This week has been pretty exciting for travel search. First Kayak got injected with another $11.5M to fund their marketing campaign and international expansion, then AP released an article entitled "Review: Kayak Best Travel Search Engine," and then Kayak released a feature that's been missing on travel search sites for a long time: flexible date search. I'll talk about the article first and then review Kayak's flexible date search feature.
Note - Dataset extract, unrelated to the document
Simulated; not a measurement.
{"formula": "Hf2AsSe2", "space_group": "R-3m", "property": "surface energy and work function", "of": {"face": "(0 0 0 1)", "termination": "Se, with Hf at 1.55 Å beneath it as cut"}, "method": {"name": "r²SCAN+rVV10 on a slab", "program": "dft", "known_error": "In our r²SCAN tests, work functions were 0.2 eV too low on average and up to 0.7 (37 faces of 16 crystals), and five elements' mean surface energies within 21% of measurement; compounds' are untested."}, "notes": ["The surface stress is rough: in our test on one face of a metal, it went from 0.8 to 1.9 N/m with the mesh and the thickness.", "Layers, chains or molecules can stay where the learned potential left them, with forces under the limit, so the outer atoms' moves are unsure.", "The cut breaks no bond between nearest neighbours.", "The slab is bare and stoichiometric. A learned potential (PET-OMat) chose its cut and starting positions, from which r²SCAN+rVV10 relaxed it. A reconstruction may have been missed, and no other thickness was tried.", "The values leave out spin–orbit coupling."], "values": {"surface_energy_J_per_m2": 0.18, "cleavage_energy_meV_per_A2": 21.9, "work_function_eV": 5.02, "tensile_surface_stress_averaged_over_directions_N_per_m": 0.0, "outer_atoms_move_out_from_slab_middle_A": {"Se": 0.01}}, "structure": {"cell": {"a": 3.758, "c": 27.956}, "sites": [["Hf", "6c", 0, 0, 0.3901], ["As", "3a", 0, 0, 0], ["Se", "6c", 0, 0, 0.2211]], "relaxed_in": "r²SCAN+rVV10", "starting_structure": "a calculated one from the Alexandria database", "slab": {"atoms": 10, "thickness_A": 18.6, "surface_cell": {"a": 3.76, "b": 3.76, "gamma": 120.0}}}, "ground_state": {"method": "r²SCAN+rVV10", "program": "dft", "energy_above_hull_meV_per_atom": 25, "magnetic_order": "none"}, "run_times": {"this_property": ["The learned potential PET-OMat, first guess at the structure, which DFT may not use (5 atoms): 9 s on 4 vCPUs (AMD EPYC).", "The learned potential PET-OMat, screening and relaxations of candidate slabs (at most 112 atoms, 14 faces): 87 s on 16 vCPUs (Intel Xeon).", "r²SCAN+rVV10 relaxation in a fixed cell (10 atoms, 100 k-points, cell with vacuum, 4 steps): 6 s on 16 vCPUs (AMD EPYC).", "r²SCAN+rVV10 single point, 2 runs: 38 s (10 atoms, 225 k-points, cell with vacuum) and 76 s (5 atoms, 1,575 k-points) on 4 vCPUs (Intel Xeon).", "Together these used 33 vCPU-minutes."]}}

I think there's certainly an argument that Kayak is at the top of the pack, in terms of travel search engines, but I'm not sure what criteria the author used in determining that. Picking 11 O/D pairs is not exactly an objective way to determine who has the best fares and I didn't see an objective chart of features. A proper analysis would have many different dimensions with a lot of different searches. Consider this: I just did a search on all three engines from SJC->TPA. Kayak's cheapest fare was $356 on Frontier/United at Cheaptickets, but it was SFO->MCO->SFO. SideSteps's cheapest fare was $355 on Delta/Continental at Orbitz, but it was OAK->MCO->OAK. For those of you who don't know, driving from TPA to MCO is a long, long drive, because I4 is a bitch of a road, so I'd hardly consider MCO an alternate airport. Mobissimo didn't search alternate airports and got a cheapest price of $433 on American with the proper SJC->TPA itinerary. Thus, a proper analysis would have taken into account direct itineraries vs. cheapest itineraries. One might even separate the cheapest "reasonable" itinerary, e.g. one that departs and leaves from the same airport that's within an hour from the original airport. Also, one should consider groups of flights, like US->US flights, US->International Flights, and International->International flights. I'll bet that Mobissimo kicks butt internationally, for example.
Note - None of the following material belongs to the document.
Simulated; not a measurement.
{"formula": "ThHfN2Se", "space_group": "P2_1/m", "property": "spin–orbit splittings at the band edges", "method": {"name": "r²SCAN with spin–orbit coupling", "program": "dft", "known_error": "In our tests on 11 semiconductors with no atom heavier than tellurium, r²SCAN's split-off energies were typically 5% under the measured ones (in Carrier and Wei, arXiv:cond-mat/0403409), while its gaps are usually too narrow, and its spin splittings have had only one test against measurement (Sakano et al., arXiv:1205.3005)."}, "notes": ["The bands, and so the gap, were made self-consistent with spin–orbit coupling, with no atom moved.", "The crystal has an inversion, which with time reversal keeps every level twofold, so no band's spins are split.", "Coordinates of k are in the reciprocal axes of the conventional cell.", "The remaining notes are on the crystal's structure and ground state.", "The gap in r²SCAN is typically 20 to 30% too narrow, by our tests."], "values": {"r²SCAN_gap_without_the_coupling_eV": 2.54, "r²SCAN_gap_with_the_coupling_eV": 2.54, "valence_top_at": "zone-boundary point k = (0.5, 0, −0.5)", "conduction_bottom_at": "near k = (0.5, 0.42, 0)", "valence_spin_splitting_meV": 0, "valence_spin_splitting_coefficient_α_eV_Å": 0, "conduction_spin_splitting_meV": 0, "conduction_spin_splitting_coefficient_α_eV_Å": 0}, "structure": {"cell": {"a": 7.193, "b": 4.138, "c": 7.718, "beta": 117.47}, "sites": [["Th", "2e", 0.2301, 0.25, 0.0512], ["Hf", "2e", 0.6868, 0.25, 0.5553], ["N", "2e", 0.3655, 0.25, 0.4025], ["N", "2e", 0.8627, 0.25, 0.8644], ["Se", "2e", 0.7379, 0.25, 0.2381]], "relaxed_in": "r²SCAN", "starting_structure": "a calculated one from the Alexandria database"}, "ground_state": {"method": "r²SCAN", "program": "dft", "energy_above_hull_meV_per_atom": 44, "magnetic_order": "none"}, "notes_on_the_results": {"notes": ["Without the coupling, neither edge is a threefold level that lies clear of the other bands, so no split-off energy is given."]}, "run_times": {"this_property": ["r²SCAN+SOC single point with band energies (10 atoms, 48 k-points, with a search for the band edges over many further k-points): 22 s on 16 vCPUs (Intel Xeon)."]}}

Anyway, the point of that diatribe is that you don't know who has the cheapest flight from just a couple of searches. You need to fiddle around with the parameters to get a more objective view. Therefore, one should take the AP article with a grain of salt. One of these days, I'll get around to doing the analysis myself. If anyone wants to pay me for my time, I'll generate a really nice report =)
Onto Kayak's flexible date search. Kudos to Kayak for releasing a feature that's been sorely missing in the travel search world! I usually use Orbitz to find the cheapest date to fly, then head off to the travel search engines to find even better rates. I tried a search for a trip to Buffalo (note, you need to be logged in for this to work) and found an extremely cheap fare on Delta. Wow! Only $200 bucks! Granted, the interface isn't nearly as good as Orbitz's Calendar Matrix display. It's impossible for me to see what the cheapest fare is for a given departure/return date pair. Also, Kayak clearly isn't returning all fares that it could be searching. The Buffalo search returned 835 results, even though it was showing 2 departure dates and 7 return dates; a Buffalo search for specific dates returned 576 results, for comparison. This makes sense from a business perspective, because Kayak couldn't run 14 different full searches for each pair without destroying their look-to-book ratio. Nonetheless, I think it's great that Kayak has implemented this, because it's a very useful tool for finding ultra-cheap fares.
I hope the entire summer is a series of volleys among the travel search engines. This could be fun!